Willem tells us more about the exhibition and the history of bonsai in South Africa. Bet you didn’t know that we have our very own style of bonsai, recognised in the East!

What’s Penjing?

Penjing? In short you may call it Chinese bonsai, but it is so much more! Bonsai started 3 000 years ago in China and not – like many people think – in Japan. What I like about penjing is that it conforms to my idea of what bonsai should be, allowing more wildness and freedom when designing trees. I travelled to China to study penjing and noticed two distinct differences from bonsai. I was amazed at the size of their trees and the way they presented it. Where I noticed in Japan that they normally display a single tree of a certain size, I saw a completely different art form in China.

In Japan one stands amazed at the technical perfection of trees on display, but in China there’s a natural freedom and creativity that really spoke to me. After doing bonsai for so long, I suddenly felt Chinese! Our indigenous trees are wild and free and the creative and natural freedom the Chinese brought to the art touched me.

As Robert Steven of Indonesia says, it is more about the soul of penjing that is revealed in the presentation: “the thematic message, the symbolism and poetry. The presentation is natural, without too much of the aesthetic depending on the anatomical details of the tree. Penjing is involved more with a subjective expression, with very strong individual emotional references. Anatomical perfection is not a main requirement in penjing because nature is imperfect. The technical engineering skill important to bonsai is not so important in penjing.

In the Puff Adder you will see Africa’s take on penjing, with our beautiful Pierneef-style the most prominent. There is also a swamp cypress by Rudi Adam that I will walk a hundred miles for.

Bonsai in South Africa

Not many people know that we have a very rich tradition of growing artistic trees in pots in South Africa and that we have developed our own African style of bonsai-penjing that is recognised in the East. We were also one of the first countries outside Asia that started growing our own bonsai using indigenous material, rather than only importing them from the East.
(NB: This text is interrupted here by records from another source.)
Mg3La3Cu3As5P (#157) by AM05 → CBM effective mass 0.47 mₑ
InGa2As2Sb (#8) by r2SCAN meta-GGA (remark: doubtful: the gap is so narrow that the bands may be inverted) → CBM effective mass 0.02 mₑ
Ag2CdGeTe4 (#82) by r2SCAN meta-GGA → CBM effective mass 0.05 mₑ
LiTaO2 (#194) by DFT (PBEsol) (remark: doubtful) → CBM effective mass 1.41 mₑ
Al2Ga3N3As2 (#5) by r2SCAN meta-GGA → CBM effective mass 0.14 mₑ
K4InBrCl4 (#8) by DFT (PBEsol) (remark: doubtful) → CBM effective mass 0.62 mₑ
ZnAlAsSe (#160) by r2SCAN meta-GGA → CBM effective mass 0.14 mₑ
CdMgZn4O6 (#8) by DFT (PBEsol) → CBM effective mass 0.15 mₑ
Cs2PtCl2Br2 (#25) by r2SCAN+D3(BJ) (remark: doubtful) → CBM effective mass 0.98 mₑ
Hf2Ni2AlSb (I-42d) by TASK (remark: doubtful) → CBM effective mass 0.55 mₑ
MgHgS2 (#8) by DFT-LDA → CBM effective mass 0.15 mₑ
MgZn5STe4Se (#6) by r2SCAN meta-GGA → CBM effective mass 0.16 mₑ
CdBiS2Cl (#12) by r2SCAN meta-GGA → CBM effective mass 0.37 mₑ
CaTlI3 (#11), freestanding sheet, 1 layer by rVV10 → CBM effective mass 1.21 mₑ
Ag2SiAs2 (#122) by r2SCAN meta-GGA → CBM effective mass 0.22 mₑ
Cs3Na5Te8 (#8) by SG4 (remark: doubtful: the cells may differ in a second way, such as a distortion that only some of them made, so their differences needn't come from the stated change) → CBM effective mass 0.35 mₑ
BaPbHf2O6 (#225) by SCAN → CBM effective mass 0.38 mₑ
CsKSiF2Br2Cl2 (F222) by MVS → CBM effective mass 0.65 mₑ
HgGaTeI (P3m1), sheet, 1 layer by r2SCAN+rVV10 → CBM effective mass 0.32 mₑ
Rb7KH2Cl2Br4 (#8) by DFT (PBEsol) (remark: doubtful) → CBM effective mass 0.84 mₑ
Ga2SeS (#6) by r2SCAN+D3(BJ) (remark: doubtful) → CBM effective mass 0.40 mₑ
AlGaSb2O8 (#8) by optB88-vdW → CBM effective mass 0.24 mₑ
Re2S3Se (#2), freestanding sheet, 1 layer by r2SCAN+D3(BJ) → CBM effective mass 0.58 mₑ
AcLaS4 (#8) by vdW-DF-cx → CBM effective mass 0.61 mₑ
B8P6SbAs (#38) by GFN1-xTB (tight binding) → CBM effective mass 0.48 mₑ
LiCuIn4AsPS4 (#31) by r2SCAN meta-GGA → CBM effective mass 0.10 mₑ
K4ThO4 (#12) by r2SCAN+D3(BJ) → CBM effective mass 0.74 mₑ
MgZn4Se4Te (#44) by HLE16 → CBM effective mass 0.20 mₑ
AlB4N4P (#8) by TM → CBM effective mass 0.37 mₑ
SrAu2SnS4 (I222) by DFT (PBEsol) → CBM effective mass 0.41 mₑ
Ag2AlGaSSe3 (#1) by DFT-LDA → CBM effective mass 0.11 mₑ
Cd3Zn2S2Te3 (#44) by DFT (PBEsol) → CBM effective mass 0.08 mₑ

α-tin by GFN1-xTB (tight binding) → volume 34.4 Å³ per atom; vs measured: volume = 34.19 Å³/atom (diffraction)
orthorhombic WCrLa4O12 (space group Amm2) by optB88-vdW (remark: doubtful: it includes the strain energy of another functional's geometry) → energy of mixing from La2CrO6 and La2WO6 in the I-42m structure 6.270 meV/atom
tetragonal AlIn2Sb3 (space group I-4m2), neutral Sb_In, 30-atom supercell by DFT-PBEsol → mean outward shift of the defect site's first shell of neighbours 0.136 Å, largest shift of a host atom 0.143 Å
rutile titania(001) (space group P42/mnm), 5.9-Å-thick slab by DFT-PBEsol → calculated band gap 2.70 eV; vs measured: bulk TiO2 (rutile, P42/mnm): band gap = 3.03 eV (direct forbidden)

Calculated properties

Q: What does r2SCAN give for an As-on-Si substitution paired with a F-on-O substitution in alpha-quartz silicon dioxide (space group P3_221, #154) (defect charge of 0)?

As usual, we have the north/south divide in this wonderful art form. In the Western Cape, we had the mother of bonsai in South Africa, Becky Lucas, who learned her trade in Japan and on her return started numerous clubs across South Africa.
But in the northern parts, in Johannesburg, a Chinese gentleman by the name of Dr Stephen Tim started teaching people the art. It can be assumed that the Chinese influence in the north was therefore much more prominent and they did more penjing than bonsai.

But the most important is that we are reviving an old tradition in Africa with our own take on it. There is a beauty to the wide open African plains and savannahs where giraffe and elephant roam and we “bonsai” our trees from the top whilst the antelope prune them from the bottom to give them their unique forms and shapes. In South Africa, we have made bonsai-penjing that are more naturalistic than the styles and forms we find in Europe and the East. We have made an Eastern art into an African one and I am proud of what has been achieved.

Visit Us

The bonsai trees will be on display in the Puff Adder only till the end of January. The garden is open from 9h00 to 17h00, entrance R10 on weekdays and R20 over weekends and on public holidays (payable at the gate).